> EXCERPTED TEXT
BEGIN

Thursday, May 26, 2016

Momo Mamas Bored With Dollar, Chasing New Scam Dogs

I'm dating myself.
The headline is a take off on the title of the year 2000 book by Wall Street Journalist John Emshwiller.

From Marc to Market:

The US dollar is trading with a softer bias today after the momentum stalled yesterday.  The pullback is shallow but could be extended a bit more in the North American session.  The US reports weekly jobless claims, durable goods orders and pending home sales.   However, the market already appeared to take on board that the US economy is rebounding strongly in Q2 and that the prospects of a Fed hike have increased, but a June/July hike is still not a done deal.    The next important step regarding market psychology is not today's data but tomorrow's speech by Yellen.  
Recall in that in March several regional Fed presidents talked up the prospects of a rate hike as early as April.  Yellen effectively closed the door on this line at her March speech in NY.  Dudley's comments last week, after the FOMC minutes, likely reflected the views of the Fed's leadership, and should be reiterated by the Chair.

END

> WORK TASK
According to the blog post on the US dollar, in which city did Yellen give her March speech?

> SOURCE MATERIAL
BEGIN

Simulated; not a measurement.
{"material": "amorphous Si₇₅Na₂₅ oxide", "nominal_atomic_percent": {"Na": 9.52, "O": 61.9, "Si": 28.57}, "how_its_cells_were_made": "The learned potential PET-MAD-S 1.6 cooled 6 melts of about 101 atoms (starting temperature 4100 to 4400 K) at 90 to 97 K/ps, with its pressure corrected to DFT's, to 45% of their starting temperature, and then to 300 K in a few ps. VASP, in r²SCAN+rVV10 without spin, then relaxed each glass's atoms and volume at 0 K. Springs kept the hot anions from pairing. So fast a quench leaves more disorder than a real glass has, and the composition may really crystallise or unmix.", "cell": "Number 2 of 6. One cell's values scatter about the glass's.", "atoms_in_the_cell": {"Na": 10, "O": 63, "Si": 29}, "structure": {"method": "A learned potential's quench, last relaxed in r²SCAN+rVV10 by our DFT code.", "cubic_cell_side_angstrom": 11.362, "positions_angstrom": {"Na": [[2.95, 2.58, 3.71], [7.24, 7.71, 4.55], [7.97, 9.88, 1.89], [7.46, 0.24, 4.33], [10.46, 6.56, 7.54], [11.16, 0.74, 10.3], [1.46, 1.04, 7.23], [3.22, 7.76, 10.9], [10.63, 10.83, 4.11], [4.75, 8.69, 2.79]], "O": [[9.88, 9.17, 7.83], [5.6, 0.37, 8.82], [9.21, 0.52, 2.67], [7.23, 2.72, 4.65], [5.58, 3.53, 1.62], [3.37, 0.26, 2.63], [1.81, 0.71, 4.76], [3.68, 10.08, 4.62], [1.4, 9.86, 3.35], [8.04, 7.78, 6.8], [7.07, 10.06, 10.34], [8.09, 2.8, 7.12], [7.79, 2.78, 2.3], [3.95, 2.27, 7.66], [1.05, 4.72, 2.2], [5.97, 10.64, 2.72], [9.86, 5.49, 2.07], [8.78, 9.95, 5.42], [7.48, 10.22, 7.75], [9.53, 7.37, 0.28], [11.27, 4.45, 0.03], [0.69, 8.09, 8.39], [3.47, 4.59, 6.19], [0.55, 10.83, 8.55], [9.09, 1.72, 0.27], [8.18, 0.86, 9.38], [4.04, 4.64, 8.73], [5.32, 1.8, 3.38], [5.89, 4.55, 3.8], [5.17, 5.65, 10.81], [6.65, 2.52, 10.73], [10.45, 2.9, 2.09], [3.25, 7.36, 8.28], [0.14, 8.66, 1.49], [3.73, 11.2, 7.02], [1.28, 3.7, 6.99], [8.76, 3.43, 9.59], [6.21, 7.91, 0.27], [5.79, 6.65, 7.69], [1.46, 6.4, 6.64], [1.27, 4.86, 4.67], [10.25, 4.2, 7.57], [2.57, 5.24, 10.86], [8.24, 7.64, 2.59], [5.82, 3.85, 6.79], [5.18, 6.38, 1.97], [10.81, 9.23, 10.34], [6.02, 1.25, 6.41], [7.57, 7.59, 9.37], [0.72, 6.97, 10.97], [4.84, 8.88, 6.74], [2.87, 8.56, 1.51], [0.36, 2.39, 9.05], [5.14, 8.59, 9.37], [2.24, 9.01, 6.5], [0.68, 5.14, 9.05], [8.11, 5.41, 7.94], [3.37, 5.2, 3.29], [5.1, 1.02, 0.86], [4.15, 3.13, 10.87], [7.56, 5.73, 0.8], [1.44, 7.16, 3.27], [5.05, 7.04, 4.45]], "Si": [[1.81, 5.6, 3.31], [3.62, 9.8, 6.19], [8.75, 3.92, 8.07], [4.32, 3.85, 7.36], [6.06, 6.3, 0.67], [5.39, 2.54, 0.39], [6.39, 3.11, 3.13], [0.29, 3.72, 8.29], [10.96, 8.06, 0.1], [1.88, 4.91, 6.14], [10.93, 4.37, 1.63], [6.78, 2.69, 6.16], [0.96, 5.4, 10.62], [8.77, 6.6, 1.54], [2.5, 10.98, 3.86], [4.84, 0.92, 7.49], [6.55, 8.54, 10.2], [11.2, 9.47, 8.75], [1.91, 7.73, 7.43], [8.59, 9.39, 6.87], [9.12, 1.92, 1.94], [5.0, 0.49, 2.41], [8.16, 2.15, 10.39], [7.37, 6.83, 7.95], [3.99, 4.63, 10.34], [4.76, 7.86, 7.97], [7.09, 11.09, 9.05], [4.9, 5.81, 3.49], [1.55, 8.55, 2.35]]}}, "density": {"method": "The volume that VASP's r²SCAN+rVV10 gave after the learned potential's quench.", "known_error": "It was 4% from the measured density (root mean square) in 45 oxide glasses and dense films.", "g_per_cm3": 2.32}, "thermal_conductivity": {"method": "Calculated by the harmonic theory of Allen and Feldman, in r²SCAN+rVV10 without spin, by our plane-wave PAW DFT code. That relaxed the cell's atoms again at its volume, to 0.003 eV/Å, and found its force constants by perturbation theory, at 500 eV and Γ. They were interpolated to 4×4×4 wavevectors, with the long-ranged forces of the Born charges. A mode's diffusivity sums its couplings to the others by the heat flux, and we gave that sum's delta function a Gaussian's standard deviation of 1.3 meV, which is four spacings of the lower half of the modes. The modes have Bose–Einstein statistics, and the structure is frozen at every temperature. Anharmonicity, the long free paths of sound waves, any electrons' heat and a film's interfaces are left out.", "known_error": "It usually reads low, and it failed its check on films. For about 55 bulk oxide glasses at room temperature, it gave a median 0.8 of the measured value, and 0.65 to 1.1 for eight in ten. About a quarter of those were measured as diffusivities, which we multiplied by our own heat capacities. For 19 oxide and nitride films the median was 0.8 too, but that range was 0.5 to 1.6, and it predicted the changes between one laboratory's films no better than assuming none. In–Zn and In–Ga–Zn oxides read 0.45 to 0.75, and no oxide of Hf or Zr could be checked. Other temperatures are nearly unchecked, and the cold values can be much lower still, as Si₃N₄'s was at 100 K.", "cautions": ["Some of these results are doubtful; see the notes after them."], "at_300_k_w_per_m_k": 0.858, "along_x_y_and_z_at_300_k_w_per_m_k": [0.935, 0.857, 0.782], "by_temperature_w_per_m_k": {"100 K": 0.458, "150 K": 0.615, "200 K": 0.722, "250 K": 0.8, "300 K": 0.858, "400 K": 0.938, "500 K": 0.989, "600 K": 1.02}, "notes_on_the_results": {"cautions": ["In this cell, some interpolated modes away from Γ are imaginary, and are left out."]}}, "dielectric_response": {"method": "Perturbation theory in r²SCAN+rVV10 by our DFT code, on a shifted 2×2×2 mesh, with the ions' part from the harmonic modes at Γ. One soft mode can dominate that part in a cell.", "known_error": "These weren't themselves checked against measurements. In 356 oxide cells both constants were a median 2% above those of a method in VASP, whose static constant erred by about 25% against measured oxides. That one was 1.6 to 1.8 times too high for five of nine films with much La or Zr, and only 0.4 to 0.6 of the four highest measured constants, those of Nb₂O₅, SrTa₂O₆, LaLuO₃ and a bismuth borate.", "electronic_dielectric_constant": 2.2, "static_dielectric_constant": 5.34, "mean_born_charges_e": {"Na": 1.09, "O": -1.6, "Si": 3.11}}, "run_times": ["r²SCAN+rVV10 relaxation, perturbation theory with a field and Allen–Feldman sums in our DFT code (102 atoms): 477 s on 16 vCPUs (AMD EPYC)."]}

END

> SOLVED PROBLEM
NY